Joins the results of multiple SELECT queries (or subqueries), removing any duplicates.
Its behavior is identical to executing UNION ALL followed by SELECT DISTINCT *.
See UNION ALL for detailed information about its behavior.

SELECT key FROM T1
UNION
SELECT key FROM T2;

You can explicitly specify the DISTINCT keyword, though it won't affect the execution result.

SELECT key FROM T1
UNION DISTINCT
SELECT key FROM T2;

Example

SELECT * FROM (VALUES (1, 2)) AS t(x, y)
UNION
SELECT * FROM (VALUES (1, 2)) AS t(x, y);
x	y
1	2

Joining with duplicates (UNION ALL)

Joins the results of multiple SELECT queries (or subqueries) without removing duplicates.

SELECT key FROM T1
UNION ALL
SELECT key FROM T2;

Example

SELECT * FROM (VALUES (1, 2)) AS t(x, y)
UNION ALL
SELECT * FROM (VALUES (1, 2)) AS t(x, y);
x	y
1	2
1	2

Intersection (INTERSECT)

Finds the intersection of the results of two SELECT queries (or subqueries), removing any duplicates.
Its behavior is identical to executing INTERSECT ALL followed by SELECT DISTINCT *.
See INTERSECT ALL for detailed information about its behavior.

SELECT key FROM T1
INTERSECT
SELECT key FROM T2;

You can explicitly specify the DISTINCT keyword, though it won't affect the execution result.

SELECT key FROM T1
INTERSECT DISTINCT
SELECT key FROM T2;

Example

SELECT * FROM (VALUES (1), (1), (1), (2)) AS t(x)
INTERSECT
SELECT * FROM (VALUES (1), (1)) AS t(x);
x
1

Intersection with duplicates (INTERSECT ALL)

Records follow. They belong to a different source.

Computed values

| formula | symmetry | case | experimental value | theory | remark | result |
|---|---|---|---|---|---|---|
| In2SbSe5 | Pm | - | - | r2SCAN+rVV10 | - | density 5.64 g/cm³; energy above competing phases 25 meV/atom; cohesive energy 3.19 eV/atom; states at Fermi level 0.07 per eV per atom |
| NbCoPd4 | P4/nmm | - | - | r²SCAN | - | density 10.89 g/cm³; energy above competing phases 76 meV/atom; cohesive energy 4.84 eV/atom; states at Fermi level 0.60 per eV per atom |
| Bi12Rh3Fe | R-3 | double counting: fixed, bands: r2scan, kelvin: 600 | - | r2SCAN+DMFT at 600 K with a fixed double counting | - | magnetic ions' share of the states at the poorer edge of the gap by DMFT, taken as 0 if there is no gap or a wide band sets it 0.00 % |
| MoTiC2 | P6_3/mmc | - | - | r²SCAN | - | formation energy -0.6 eV/atom |
| LiCuS | F-43m | - | - | r2SCAN+rVV10 | - | shear modulus 46 GPa; Young's modulus 114 GPa |
| Sc9B | R-3m | - | - | r²SCAN | - | density 3.06 g/cm³; energy above competing phases 9 meV/atom; cohesive energy 4.37 eV/atom; states at Fermi level 0.75 per eV per atom |
| Nb2Zn2Se5 | P3 | - | - | r2SCAN+rVV10 | the magnetic order is undecided | net magnetic moment 0.1 μB/atom |
| gray antimony (Sb) | - | (01-12) surface | Sb (R-3m): work function 4.55 eV (polycrystal, preferred literature value) | r2SCAN+D4 | - | work function 4.2 eV |
| SrCaMoO5 | Pna21 | - | - | r²SCAN | - | density 4.85 g/cm³; energy above competing phases 61 meV/atom; cohesive energy 5.79 eV/atom |
| Bi2PN | P1 | - | - | r2SCAN+rVV10 | - | density 7.86 g/cm³; energy above competing phases 69 meV/atom; cohesive energy 3.48 eV/atom; states at Fermi level 0.06 per eV per atom |
| K3VO4 (potassium orthovanadate) | I-42m | (101) surface | - | r²SCAN | - | ionization energy 4.1 eV |
| VNbSb4 | Cm | double counting: fixed, bands: pbesol, kelvin: 600 | - | PBEsol+DMFT at 600 K with a fixed double counting, paramagnetic | - | paramagnet's gap by DMFT 0.0 eV; mass enhancement by DMFT 1.21; electronic heat capacity coefficient γ by DMFT, per formula unit 2.7 mJ/(mol K²); paramagnet's largest lasting local moment along one axis by DMFT 0.17 μB; largest instantaneous local moment along one axis by DMFT 1.96 μB |
| V3W5Cu2 | P4mm | - | - | r²SCAN | - | volume 14 Å³/atom |
| In2Ta2O5 | P21/c | no spin | - | r²SCAN | - | formation energy -2.3 eV/atom |
| HfMgN2 | I4_1/amd | - | - | r²SCAN | - | shear modulus 158 GPa; Young's modulus 377 GPa |
| Ba3Sb2P4 | P2_1/m | - | - | r²SCAN | - | density 4.24 g/cm³; energy above competing phases 112 meV/atom; cohesive energy 3.61 eV/atom; states at Fermi level 0.33 per eV per atom |
| InCdSbTe | R3m | - | - | r2SCAN+rVV10 | - | shear modulus 18 GPa; Young's modulus 47 GPa |
| ZrFe5O8 | R3m | - | - | r²SCAN | - | net magnetic moment 0.9 μB/atom |
| HfAsTe | Immm | - | - | r2SCAN+rVV10 | - | shear modulus 68 GPa; Young's modulus 165 GPa |
| RuSc2FeTe6 | F222 | - | - | r2SCAN+rVV10 | - | volume 27 Å³/atom |
| ZrNi2Te3 | P2_1/m | - | - | the RPA on a reaction (on r2SCAN's orbitals) | - | energy given off on taking up solid S by the RPA 1.49 eV per S atom |
| Al4Mo3VTi8 | Pmm2 | - | - | r²SCAN | - | bulk modulus 142 GPa |
| Bi5Ti3Cs | P6/mmm | - | - | r²SCAN | - | formation energy -0.4 eV/atom |
| TcMg6O8 | Fm-3m | - | - | r²SCAN | - | shear modulus 104 GPa; Young's modulus 251 GPa |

Finds the intersection of the results of two SELECT queries (or subqueries) without removing duplicates.

SELECT key FROM T1
INTERSECT ALL
SELECT key FROM T2;

The query returns a table of duplicate rows that occur in both source tables.
The number of duplicate rows equals the minimum number of occurrences in either of the source tables.

Example

SELECT * FROM (VALUES (1), (1), (1), (2)) AS t(x)
INTERSECT ALL
SELECT * FROM (VALUES (1), (1)) AS t(x);
x
1
1

Exclusion (EXCEPT)

Excludes the results of one SELECT query (or subquery) from another.

SELECT key FROM T1
EXCEPT
SELECT key FROM T2;

You can explicitly specify the DISTINCT keyword, though it won't affect the execution result.

SELECT key FROM T1
EXCEPT DISTINCT
SELECT key FROM T2;

The query returns a table of unique rows that occur in the first table but not in the second.

Example

SELECT * FROM (VALUES (1), (1), (1), (2)) AS t(x)
EXCEPT
SELECT * FROM (VALUES (1)) AS t(x);
x
2

Exclusion with duplicates (EXCEPT ALL)

Excludes the results of one SELECT query (or subquery) from another, taking duplicates (the number of occurrences) into account.

SELECT key FROM T1
EXCEPT ALL
SELECT key FROM T2;

The query returns a table of duplicate rows that occur more frequently in the first table than in the second.
The number of duplicate rows equals the difference in their occurrences between the first and second source tables.

Example

SELECT * FROM (VALUES (1), (1), (1), (2)) AS t(x)
EXCEPT ALL
SELECT * FROM (VALUES (1)) AS t(x);
x
2
1
1

"By name" and "by position" modes

The operations above can be launched in two modes: by column names (the default mode) and by column positions (corresponds to the ANSI SQL standard and is enabled by the PRAGMA).

By column names

In the "by name" mode, the output of the resulting data schema uses the following rules:

  • The resulting table includes all columns that were found in at least one of the input tables.
  • if a column wasn't present in any input table, it's automatically assigned optional data type (that permits NULL value);
  • If a column in different input tables had different types, then the shared type (the broadest one) is output.
  • If a column in different input tables had a heterogeneous type, for example, string and numeric, an error is raised.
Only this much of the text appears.